Metadata-Version: 2.1
Name: yasDataPrepKit
Version: 0.4.1
Summary: This package can read data from a couple of different file types, can summarize data, handle missing values and can encode your data using one hot encoding.
Author: Yaseen Mohammed
Author-email: yasien202020@gmail.com
Classifier: Programming Language :: Python :: 3.12
Classifier: License :: OSI Approved :: MIT License
Classifier: Operating System :: OS Independent
Requires-Python: >=3.6

how to use this package:

after you download the package from PyPi

import this package like the following

import YasinDataPrepKit as Dtk

your can read a csv, json and Excel files and in order to do
that your need to do the next:

first you need to make an object and call the ReadingData class

obj = dtk.ReadingData(r"Your file absolute path")

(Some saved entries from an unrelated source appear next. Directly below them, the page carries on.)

Relaxed structures from a DFT study of a Si dangling bond (backed by two Si and one Ge, a model of the Pb1 centre) near the interface of SiO2 on Si0.75Ge0.25(001) strained to Si

They can include metastable forms and reference structures, such as a clean host or a free molecule. Learned potentials proposed many of the starting structures, and made any amorphous part.

A reaction's end (Ge20H7O69Si113, charge +1), relaxed in r2SCAN:
209
Lattice="10.8886 0 0 0 10.8886 0 0.5327 0.1803 30.2467" pbc="T T T"
O 8.33 2.71 0.246
O 2.819 8.197 0.154
Si 4.409 4.115 0.631
Si 1.662 7.101 0.592
Si 3.939 9.32 0.626
Si 1.286 1.279 0.706
Si 9.145 9.103 0.743
Si 7.253 1.565 0.757
Si 9.447 3.78 0.829
Si 7.455 7.377 0.754
Si 2.818 5.415 1.841
Si 5.585 8.204 1.937
Si 2.831 0.04 1.967
Si 5.686 2.768 2.048
Si 8.324 5.524 1.961
Si 0.099 8.203 1.96
Si 8.294 10.85 2.091
Si 0.051 2.609 2.172
Si 4.218 1.404 3.32
Si 1.505 4.072 3.312
Si 4.207 6.776 3.253
Si 1.473 9.553 3.337
Si 7.003 4.151 3.39
Si 9.703 6.806 3.369
Si 6.854 9.551 3.402
Si 9.617 1.279 3.513
Si 2.873 8.172 4.646
Si 2.879 2.76 4.703
Ge 5.536 5.446 4.735
Si 8.299 8.187 4.702
Si 8.314 2.757 4.772
Ge 0.141 5.41 4.753
Ge 0.127 10.819 4.834
Ge 5.51 10.91 4.783
Ge 1.523 1.394 6.142
Si 4.194 4.078 6.148
Ge 1.537 6.833 6.121
Ge 6.946 6.839 6.137
Si 4.155 9.5 6.134
Ge 6.932 1.41 6.168
Si 9.662 4.061 6.173
Si 9.612 9.476 6.182
Si 11.016 2.723 7.546
Si 5.55 2.756 7.542
Si 2.87 5.445 7.531
Si 8.302 5.43 7.516
Si 5.545 8.192 7.519
Si 11.005 8.152 7.523
Si 2.846 10.873 7.526
Si 8.293 10.885 7.536
Si 4.188 1.38 8.866
Si 9.639 1.369 8.905
Si 1.515 4.065 8.881
Si 6.946 4.083 8.896
Si 4.204 6.83 8.9
Si 9.651 6.792 8.875
Si 1.478 9.512 8.88
Si 6.917 9.534 8.885
Si 8.294 8.164 10.214
Si 2.88 2.737 10.263
Si 8.3 2.742 10.283
Ge 5.565 5.437 10.287
Ge 11.004 5.397 10.257
Si 2.851 8.199 10.266
Ge 5.527 10.908 10.263
Ge 10.993 10.859 10.286
Si 9.594 9.479 11.64
Ge 1.537 1.363 11.673
Ge 6.894 1.414 11.697
Si 4.207 4.066 11.693
Si 9.658 4.059 11.692
Ge 1.51 6.786 11.658
Ge 6.973 6.831 11.687
Si 4.166 9.565 11.673
Si 11.041 2.715 13.038
Si 10.936 8.1 12.987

make sure to always use (r"")when reading your data for 
correctly read your file path

after this your call the read() function like this

df = obj.read()

to print your data

print(df)

after you have done these steps correctly then the rest is easy 
you can do many function for data summary for instance:

to find mean of int and float columns you use

print(obj.calculate_mean())

to find the maximum

print(obj.max_value())

for handling missing values you can use either the remove or 
impute methods

print(obj.handle_missing_values('remove'))
print(obj.handle_missing_values('impute'))

the 'remove' and 'impute' is you specifying the strategy you
want to use to handle missing values


there is also a function for encoding using one hot encoding

print(obj.encode_categorical_data())


here is a list for all functions other than the ones above that 
you can use from this package

to calculate sum

print(obj.calculate_sum())

to calculate minimum

print(obj.min_value())

to calculate median

print(obj.median_value())

to calculate variance

print(obj.var_value())

to calculate standard deviation

print(obj.std_deviation())

to calculate correlation coefficient

print(obj.cor_coefficient())